Thinking about “is a” vs “has a” can help you sort this out.

For example, you may have a class that needs to accumulate an arbitrary number of objects.

A list can do that – so maybe you should subclass list?

To help decide – Ask yourself:

Is your class a list (with some extra functionality)?

or

– Does you class have a list?

You only want to subclass list if your class could be used anywhere a list can be used. In fact this is a really good way to think about subclassing in general – subclasses should be specialized versions of the superclass. “Kind of” the same, but with a little different functionality.

Attribute Resolution Order

Once there is a potentially large hierarchy of subclasses, how do you know which one will be used?

When you access an attribute:

an_instance.something

Python looks for it in this order:

  • Is it an instance attribute ?

  • Is it a class attribute ?

  • Is it a superclass attribute ?

  • Is it a super-superclass attribute ?

It can get more complicated, particularly when there are multiple superclasses (multiple inheritance), but when there is a simple inheritance structure (the usual case) – it’s fairly straightforward.

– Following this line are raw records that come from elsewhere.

Relaxed structures from a DFT study of these cases:
- WF6 adsorbed on a full inhibitor layer of bis(dimethylamino)dimethylsilane (bound by SiMe2(NMe2)2 + H* → SiC4H12N* + C2H7N; 2.1 per nm²) on amorphous SiO2 with 4.1 OH per nm²
- the reaction O-H* + WF6 → O-WF5* + HF at a full inhibitor layer of bis(dimethylamino)dimethylsilane (bound by SiMe2(NMe2)2 + H* → SiC4H12N* + C2H7N; 2.1 per nm²) on amorphous SiO2 with 4.1 OH per nm²
- the reaction WF6 → WF5* + F* at a full inhibitor layer of bis(dimethylamino)dimethylsilane (bound by SiMe2(NMe2)2 + H* → SiC4H12N* + C2H7N; 2.1 per nm²) on amorphous SiO2 with 4.1 OH per nm²
- the reaction O-[C4H12NSi]* + WF6 → O-WF5* + [C4H12NSi]F at a full inhibitor layer of bis(dimethylamino)dimethylsilane (bound by SiMe2(NMe2)2 + H* → SiC4H12N* + C2H7N; 2.1 per nm²) on amorphous SiO2 with 4.1 OH per nm²
- WF6 adsorbed on a full inhibitor layer of bis(dimethylamino)dimethylsilane (bound by SiMe2(NMe2)2 + H* → SiC4H12N* + C2H7N; 2.1 per nm²), less one molecule per cell, on amorphous SiO2 with 4.1 OH per nm²
- the reaction O-H* + WF6 → O-WF5* + HF at a full inhibitor layer of bis(dimethylamino)dimethylsilane (bound by SiMe2(NMe2)2 + H* → SiC4H12N* + C2H7N; 2.1 per nm²), less one molecule per cell, on amorphous SiO2 with 4.1 OH per nm²
- the reaction WF6 → WF5* + F* at a full inhibitor layer of bis(dimethylamino)dimethylsilane (bound by SiMe2(NMe2)2 + H* → SiC4H12N* + C2H7N; 2.1 per nm²), less one molecule per cell, on amorphous SiO2 with 4.1 OH per nm²
- the reaction O-[C4H12NSi]* + WF6 → O-WF5* + [C4H12NSi]F at a full inhibitor layer of bis(dimethylamino)dimethylsilane (bound by SiMe2(NMe2)2 + H* → SiC4H12N* + C2H7N; 2.1 per nm²), less one molecule per cell, on amorphous SiO2 with 4.1 OH per nm²

They can include metastable forms and reference structures, such as a clean host or a free molecule. Learned potentials proposed many of the starting structures, and made any amorphous part.

A slab (C8F6H34N2O60Si31W), relaxed in r2SCAN+rVV10 with the first 34 atoms held:
142
Lattice="12.0481 0 0 -0.1842 12.0409 0 0 0 27.5" pbc="T T F"
H 6.495 8.504 6
H 1.397 2.37 6.221
H 5.891 4.253 6.189
H 11.44 11.547 6.235
O 0.269 11.591 6.618
O 0.771 2.226 6.933
O 8.161 3.645 7.092
H 10.633 4.226 7.212
Si 6.606 3.958 7.436
Si 6.571 8.685 7.449
Si 0.771 0.764 7.654
O 7.192 10.182 7.743
H 2.94 4.14 7.884
Si 9.444 3.98 8.027
O 5.941 2.668 8.148
O 7.549 7.546 8.092
O 5.076 8.57 8.086
O 2.237 0.405 8.21
O 6.488 5.182 8.481
O 9.145 0.083 8.704
O 11.695 0.874 8.784
O 9.067 5.368 8.81
O 3.884 10.753 8.875
O 9.703 2.679 8.951
Si 7.654 6.183 8.968
Si 7.948 10.878 9
Si 3.326 0.06 9.347
Si 10.2 1.178 9.301
Si 4.285 9.267 9.312
O 8.806 9.659 9.647
O 2.968 8.441 9.835
O 6.863 11.426 10.101
O 5.329 9.28 10.562
O 2.308 11.819 10.685
Si 3.014 4.3 9.332
O 3.023 5.896 9.468
O 4.471 1.163 9.659
Si 5.362 2.514 9.664
O 4.38 3.744 9.989
O 1.8 3.618 10.162
O 7.318 6.449 10.524
Si 2.853 7.025 10.577
O 6.535 2.625 10.788
O 10.339 1.098 10.902
Si 9.179 9.476 11.218
O 1.41 6.806 11.283
O 11.725 3.278 11.549
O 10.666 10.015 11.453
O 4.13 7.039 11.592
Si 1.29 3.327 11.675
O 9.012 7.963 11.749
Si 7.103 11.499 11.708
O 9.043 3.18 11.765
Si 10.451 2.362 11.924
Si 4.984 8.396 11.922
Si 7.608 2.448 11.991
Si 7.688 7.053 11.968
Si 1.988 0.306 12.123
O 7.953 0.872 12.053
O 8.141 10.343 12.096
O 1.968 1.94 12.213
O 0.29 11.859 12.309
O 6.413 7.919 12.526
O 1.664 4.593 12.656
Si 1.141 6.138 12.739
Si 11.41 10.627 12.745
O 5.843 11.36 12.723
O 4.018 9.259 12.891
O 8.036 5.894 13.031
O 0.299 9.406 13.247
O 2.714 11.611 13.247
O 11.654 6.19 13.289
O 10.741 1.81 13.401
O 7.084 2.819 13.48
H 4.839 5.569 13.736
O 1.889 7.185 13.754
O 10.329 11.215 13.815
Si 3.353 10.293 13.952
Si 1.118 8.522 14.324
Si 10.273 0.675 14.447
Si 5.892 11.404 14.366
Si 8.534 5.625 14.544
H 4.896 4.064 14.645
O 9.309 4.215 14.684
C 4.671 5.129 14.723
O 8.741 1.045 14.805
Si 7.39 1.947 14.845
F 7.092 10.501 14.843
O 6.202 0.844 14.935
H 3.608 5.239 14.95
Si 11.294 6.54 14.852
O 9.669 6.793 14.932
O 2.271 9.504 14.88
O 4.523 10.79 14.934
H 5.816 8.237 15.03
O -0.027 7.932 15.32
H 9.682 4.008 15.583
O 7.327 5.733 15.587
O 11.227 0.789 15.744
H 9.233 8.075 15.688
O 11.799 5.372 15.796
Si 5.709 5.992 15.994
C 5.492 7.827 15.988
H 0.718 2.456 16.079
H 7.355 3.799 16.107
H 4.443 8.097 16.135
O 7.245 2.842 16.172
O 9.015 8.856 16.287
H 11.182 12.025 16.258
H 2.008 3.574 16.555
H 6.074 8.331 16.762
C 1.061 3.125 16.867
H 4.468 3.581 16.888
Si 11.914 4.491 17.187
F 10.962 10.416 17.171
F 8.554 11.345 17.242
N 10.279 3.925 17.451
N 5.431 5.332 17.543
H 9.484 5.892 17.524
H 10.778 1.901 17.744
H 1.259 2.526 17.759
C 4.764 4.073 17.813
W 9.318 9.763 17.81
H 8.341 4.604 17.923
H 9.074 2.286 17.977
C 9.378 4.929 18.029
C 10.093 2.643 18.142
H 1.474 5.971 18.304
H 5.424 3.382 18.352
H 3.865 4.229 18.426
C 0.462 5.624 18.531
H 6.437 6.902 18.525
F 10.16 8.261 18.521
H 11.876 6.504 18.65
F 7.705 9.283 18.574
C 5.877 5.995 18.754
H 9.572 5.09 19.098
H 10.252 2.74 19.225
H 6.528 5.339 19.346
H 5.028 6.277 19.391
F 9.787 10.569 19.424
H 0.501 5.106 19.493

A slab (C8H34N2O60Si31), relaxed in r2SCAN+rVV10 with the first 34 atoms held:
135
Lattice="12.0481 0 0 -0.1842 12.0409 0 0 0 27.5" pbc="T T F"
H 6.495 8.504 6
H 1.397 2.37 6.221
H 5.891 4.253 6.189
H 11.44 11.547 6.235
O 0.269 11.591 6.618
O 0.771 2.226 6.933
O 8.161 3.645 7.092
H 10.633 4.226 7.212
Si 6.606 3.958 7.436
Si 6.571 8.685 7.449
Si 0.771 0.764 7.654
O 7.192 10.182 7.743
H 2.94 4.14 7.884
Si 9.444 3.98 8.027
O 5.941 2.668 8.148
O 7.549 7.546 8.092
O 5.076 8.57 8.086
O 2.237 0.405 8.21
O 6.488 5.182 8.481
O 9.145 0.083 8.704
O 11.695 0.874 8.784
O 9.067 5.368 8.81
O 3.884 10.753 8.875
O 9.703 2.679 8.951
Si 7.654 6.183 8.968
Si 7.948 10.878 9
Si 3.326 0.06 9.347
Si 10.2 1.178 9.301
Si 4.285 9.267 9.312
O 8.806 9.659 9.647
O 2.968 8.441 9.835
O 6.863 11.426 10.101
O 5.329 9.28 10.562
O 2.308 11.819 10.685
Si 3.018 4.295 9.33
O 3.01 5.89 9.471
O 4.473 1.164 9.662
Si 5.365 2.515 9.663
O 4.388 3.748 9.991
O 1.811 3.582 10.144
O 7.318 6.455 10.525
Si 2.847 7.024 10.578
O 6.557 2.634 10.772
O 10.342 1.075 10.899
Si 9.186 9.486 11.224
O 1.401 6.801 11.282
O 11.742 3.254 11.54
O 10.658 10.032 11.522
O 4.13 7.036 11.585
Si 1.312 3.306 11.663
O 9.008 7.972 11.736
Si 7.086 11.493 11.707
O 9.068 3.159 11.838
Si 10.489 2.318 11.923
Si 4.967 8.404 11.92
O 7.964 0.86 12.022
Si 7.601 2.424 11.992
Si 7.667 7.09 11.965
Si 2.004 0.28 12.141
O 8.143 10.351 12.109
O 1.97 1.918 12.217
O 0.315 11.814 12.356
O 6.403 7.964 12.518
O 1.702 4.579 12.623
Si 1.164 6.121 12.742
O 5.838 11.365 12.725
Si 11.412 10.611 12.831
O 3.992 9.257 12.877
O 7.968 5.972 13.07
O 11.703 6.119 13.345
O 2.738 11.603 13.268
O 10.769 1.803 13.409
O 0.24 9.355 13.351
O 7.063 2.787 13.472
H 9.306 3.863 13.572
O 1.933 7.172 13.732
H 5.022 5.619 13.781
O 10.368 11.247 13.915
Si 3.365 10.276 13.973
Si 1.136 8.466 14.37
H 7.982 10.418 14.42
Si 5.936 11.343 14.386
Si 10.297 0.719 14.527
O 9.31 4.215 14.472
Si 8.572 5.662 14.543
H 4.815 4.113 14.669
O 8.725 1.026 14.758
Si 7.363 1.91 14.846
C 4.741 5.199 14.75
O 6.184 0.81 14.938
H 0.982 2.636 14.879
H 3.697 5.471 14.92
Si 11.308 6.449 14.918
O 2.282 9.479 14.893
O 7.139 10.392 14.883
O 4.553 10.736 14.946
O 9.717 6.742 14.967
H 2.363 3.703 15.15
H 5.999 8.221 15.277
O 0.083 7.787 15.402
C 1.595 3.111 15.648
O 7.431 5.602 15.666
O 11.155 0.856 15.864
O 11.713 5.222 15.855
H 7.486 3.756 16.102
Si 5.825 5.904 16.078
H 2.097 2.314 16.202
O 7.264 2.815 16.162
C 5.66 7.739 16.195
H 11.167 1.731 16.355
H 4.617 8.021 16.359
Si 0.517 4.144 16.744
H 4.163 3.695 16.926
H 6.251 8.169 17.006
H 9.708 4.267 17.101
N 11.387 3.058 17.467
N 5.543 5.137 17.578
H 2.243 5.705 17.585
C 4.81 3.903 17.778
H 5.48 3.045 17.909
C 10.093 3.607 17.875
H 9.373 2.796 18.013
C 1.445 5.107 18.033
H 0.854 1.789 18.214
C 11.935 2.193 18.518
H 6.939 6.388 18.532
H 0.77 5.791 18.552
H 11.264 1.347 18.687
H 4.177 3.984 18.67
C 6.385 5.465 18.712
H 10.163 4.169 18.816
H 1.906 4.457 18.778
H 7.117 4.669 18.914
H 0.013 2.729 19.468
H 5.785 5.604 19.62

A slab (C8F6H34N2O60Si31W), relaxed in r2SCAN+rVV10 with the first 34 atoms held:
142
Lattice="12.0481 0 0 -0.1842 12.0409 0 0 0 27.5" pbc="T T F"
H 6.495 8.504 6
H 1.397 2.37 6.221
H 5.891 4.253 6.189
H 11.44 11.547 6.235
O 0.269 11.591 6.618
O 0.771 2.226 6.933
O 8.161 3.645 7.092
H 10.633 4.226 7.212
Si 6.606 3.958 7.436
Si 6.571 8.685 7.449
Si 0.771 0.764 7.654
O 7.192 10.182 7.743
H 2.94 4.14 7.884
Si 9.444 3.98 8.027
O 5.941 2.668 8.148
O 7.549 7.546 8.092
O 5.076 8.57 8.086
O 2.237 0.405 8.21
O 6.488 5.182 8.481
O 9.145 0.083 8.704
O 11.695 0.874 8.784
O 9.067 5.368 8.81
O 3.884 10.753 8.875
O 9.703 2.679 8.951
Si 7.654 6.183 8.968
Si 7.948 10.878 9
Si 3.326 0.06 9.347
Si 10.2 1.178 9.301
Si 4.285 9.267 9.312
O 8.806 9.659 9.647
O 2.968 8.441 9.835
O 6.863 11.426 10.101
O 5.329 9.28 10.562
O 2.308 11.819 10.685
Si 3.011 4.3 9.338
O 2.986 5.893 9.506
O 4.475 1.165 9.664
Si 5.37 2.516 9.669
O 4.386 3.748 9.99
O 1.801 3.593 10.158
O 7.322 6.462 10.523
Si 2.831 7.036 10.608
O 6.563 2.634 10.788
O 10.358 1.075 10.899
Si 9.209 9.482 11.208
O 1.398 6.811 11.351
O 10.702 10.014 11.42
O 11.764 3.243 11.614
O 4.122 7.054 11.607
Si 1.335 3.321 11.689
O 9.025 7.974 11.737
Si 7.106 11.491 11.704
O 9.098 3.15 11.85
Si 4.972 8.416 11.928
O 7.981 0.859 12.029
Si 10.509 2.29 11.957
Si 7.625 2.425 12.001
Si 7.676 7.099 11.962
Si 2.024 0.305 12.135
O 8.173 10.352 12.095
O 2.019 1.938 12.215
O 0.323 11.862 12.341
O 6.414 7.976 12.514
O 1.745 4.593 12.645
Si 11.442 10.61 12.729
O 5.865 11.359 12.725
Si 1.205 6.126 12.824
O 4.005 9.285 12.88
O 7.984 5.978 13.06
O 0.341 9.388 13.206
O 2.769 11.65 13.262
O 10.761 1.742 13.439
O 7.124 2.789 13.495
O 11.776 6.049 13.528
H 9.373 3.906 13.577
H 4.924 5.577 13.804
O 1.953 7.221 13.778
O 10.312 11.17 13.76
Si 3.397 10.325 13.969
Si 1.172 8.56 14.322
H 7.977 10.325 14.329
Si 5.976 11.344 14.385
Si 10.296 0.591 14.498
O 9.409 4.288 14.464
Si 8.586 5.69 14.539
H 4.859 4.067 14.711
O 8.765 1.007 14.823
C 4.723 5.148 14.789
O 6.222 0.811 14.934
H 1.268 1.893 14.899
Si 7.406 1.906 14.869
H 0.291 3.365 14.915
O 2.292 9.565 14.887
O 7.184 10.395 14.869
O 4.584 10.763 14.949
H 3.677 5.356 15.028
Si 11.291 6.61 14.997
O 9.696 6.814 14.961
H 2.045 3.467 15.104
H 5.969 8.201 15.146
O 0.022 8.014 15.331
C 1.161 2.877 15.357
O 7.434 5.592 15.64
O 11.217 0.451 15.789
H 7.453 3.772 16.122
Si 5.828 5.922 16.064
C 5.669 7.76 16.097
O 7.293 2.818 16.178
H 10.446 3.346 16.277
O 11.778 5.688 16.27
H 4.63 8.038 16.294
H 11.294 1.086 16.552
F 2.051 6.455 16.684
H 6.289 8.225 16.866
H 4.142 3.83 16.978
Si 1.062 2.723 17.189
H 3.26 1.657 17.346
H 9.477 2.327 17.345
C 10.333 3.004 17.303
N 5.587 5.209 17.589
F 1.455 4.221 17.743
H 1.977 0.533 17.781
N 11.537 2.295 17.751
W 0.545 6.512 17.789
C 2.319 1.565 17.891
H 10.116 3.87 17.936
C 4.728 4.08 17.862
F 11.015 7.489 17.879
F 1.129 8.249 18.017
H 5.308 3.19 18.144
H 7.023 6.459 18.482
H 4.025 4.31 18.672
C 6.385 5.609 18.731
H 2.528 1.75 18.946
F 11.588 5.396 18.881
H 10.519 1.099 19.147
C 11.363 1.795 19.117
H 7.038 4.792 19.069
F 1.734 6.222 19.182
H 0.205 1.266 19.455
H 5.748 5.901 19.574
H 11.155 2.616 19.812

A slab (C4F5H22NO60Si30W), relaxed in r2SCAN+rVV10 with the first 34 atoms held:
123
Lattice="12.0481 0 0 -0.1842 12.0409 0 0 0 27.5" pbc="T T F"
H 6.495 8.504 6
H 1.397 2.37 6.221
H 5.891 4.253 6.189
H 11.44 11.547 6.235
O 0.269 11.591 6.618
O 0.771 2.226 6.933
O 8.161 3.645 7.092
H 10.633 4.226 7.212
Si 6.606 3.958 7.436
Si 6.571 8.685 7.449
Si 0.771 0.764 7.654
O 7.192 10.182 7.743
H 2.94 4.14 7.884
Si 9.444 3.98 8.027
O 5.941 2.668 8.148
O 7.549 7.546 8.092
O 5.076 8.57 8.086
O 2.237 0.405 8.21
O 6.488 5.182 8.481
O 9.145 0.083 8.704
O 11.695 0.874 8.784
O 9.067 5.368 8.81
O 3.884 10.753 8.875
O 9.703 2.679 8.951
Si 7.654 6.183 8.968
Si 7.948 10.878 9
Si 3.326 0.06 9.347
Si 10.2 1.178 9.301
Si 4.285 9.267 9.312
O 8.806 9.659 9.647
O 2.968 8.441 9.835
O 6.863 11.426 10.101
O 5.329 9.28 10.562
O 2.308 11.819 10.685
Si 3.014 4.296 9.337
O 2.997 5.89 9.49
O 4.475 1.165 9.663
Si 5.37 2.516 9.67
O 4.389 3.749 9.989
O 1.809 3.593 10.165
O 7.304 6.468 10.515
Si 2.845 7.031 10.592
O 6.553 2.636 10.797
O 10.341 1.066 10.898
Si 9.194 9.476 11.214
O 1.406 6.82 11.318
O 10.683 10.002 11.459
O 11.744 3.237 11.566
O 4.129 7.044 11.595
Si 1.312 3.31 11.685
O 9.007 7.966 11.741
Si 7.095 11.487 11.708
O 9.082 3.15 11.847
Si 10.493 2.295 11.938
Si 4.966 8.414 11.926
O 7.968 0.855 12.027
Si 7.613 2.421 12.01
Si 7.656 7.091 11.957
Si 2.011 0.294 12.138
O 8.166 10.353 12.104
O 1.989 1.928 12.225
O 0.314 11.836 12.319
O 6.405 7.975 12.518
O 1.676 4.589 12.649
O 5.854 11.346 12.73
Si 1.158 6.13 12.77
Si 11.446 10.594 12.754
O 3.984 9.267 12.878
O 7.944 5.94 13.031
O 0.324 9.359 13.237
O 2.737 11.616 13.267
O 10.764 1.757 13.419
O 11.676 6.146 13.356
O 7.127 2.773 13.512
H 9.367 3.886 13.614
H 4.995 5.435 13.615
O 1.912 7.161 13.789
O 10.377 11.177 13.838
Si 3.369 10.295 13.976
Si 1.146 8.507 14.342
H 7.955 10.313 14.384
Si 5.952 11.323 14.393
Si 10.31 0.625 14.491
H 4.96 3.899 14.476
O 9.388 4.297 14.488
Si 8.521 5.674 14.521
C 4.753 4.966 14.572
H 3.682 5.092 14.737
O 8.76 0.959 14.785
O 6.223 0.788 14.946
Si 7.414 1.874 14.877
Si 11.201 6.615 14.854
O 9.614 6.839 14.914
O 2.279 9.505 14.896
O 7.133 10.342 14.883
O 4.555 10.747 14.949
H 5.817 8.095 15.13
F 0.882 3.264 15.286
O -0.008 7.923 15.336
O 7.366 5.585 15.616
O 11.208 0.631 15.822
O 11.637 5.443 15.932
Si 5.711 5.768 15.943
C 5.421 7.594 16.016
H 4.349 7.8 16.076
O 7.373 2.766 16.2
H 7.503 3.723 16.157
H 11.065 1.338 16.459
H 4.225 3.427 16.692
F 2.085 5.153 16.683
W 0.528 4.176 16.858
H 5.895 8.065 16.879
F 11.059 3.122 17.12
N 5.416 4.995 17.428
C 4.696 3.752 17.618
F 1.518 2.868 17.721
H 5.366 2.951 17.951
H 3.909 3.876 18.372
F 0.201 4.969 18.488
H 6.616 6.38 18.464
C 6.065 5.455 18.641
H 6.777 4.708 19.018
H 5.33 5.646 19.433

This is often referred to as “method resolution order” (MRO), because it’s more complicated with methods, and in some languages, methods and attributes are more distinct than in Python. In Python, it can be thought of as “name resolution” – everything in Python is about names and namespaces.

If you want to know more of the gory details – here’s some reading:

https://www.python.org/download/releases/2.3/mro/

http://python-history.blogspot.com/2010/06/method-resolution-order.html

What are Python classes, really?

Putting aside the OO theory…

Python classes feature:

  • Namespaces

    • One for the class object

    • One for each instance

  • Attribute resolution order – how do you find an attribute.

  • Auto tacking-on of self when methods are called

  • automatically calling __init__ when the class object is called.

That’s about it – really!

(Well, not really, there is more fancy stuff going on under the hood – but this basic structure will get you far).

Type-Based Dispatch

Occasionally you’ll see code that looks like this:

if isinstance(other, A_Class):
    Do_something_with_other
else:
    Do_something_else

When it’s called for, Python provides these utilities:

  • isinstance()

  • issubclass()

But it is very rarely called for! Between Duck Typing, polymorphism, and EAFP, you rarely need to check for type directly.

Wrap Up

Thinking OO in Python:

Think about what makes sense for your code:

  • Code re-use

  • Clean APIs

  • Separation of Concerns

OO can be a very powerful approach, but don’t be a slave to what OO is supposed to look like.

Let OO work for you, not create work for you.

And the biggest way to do that is to support code re-use.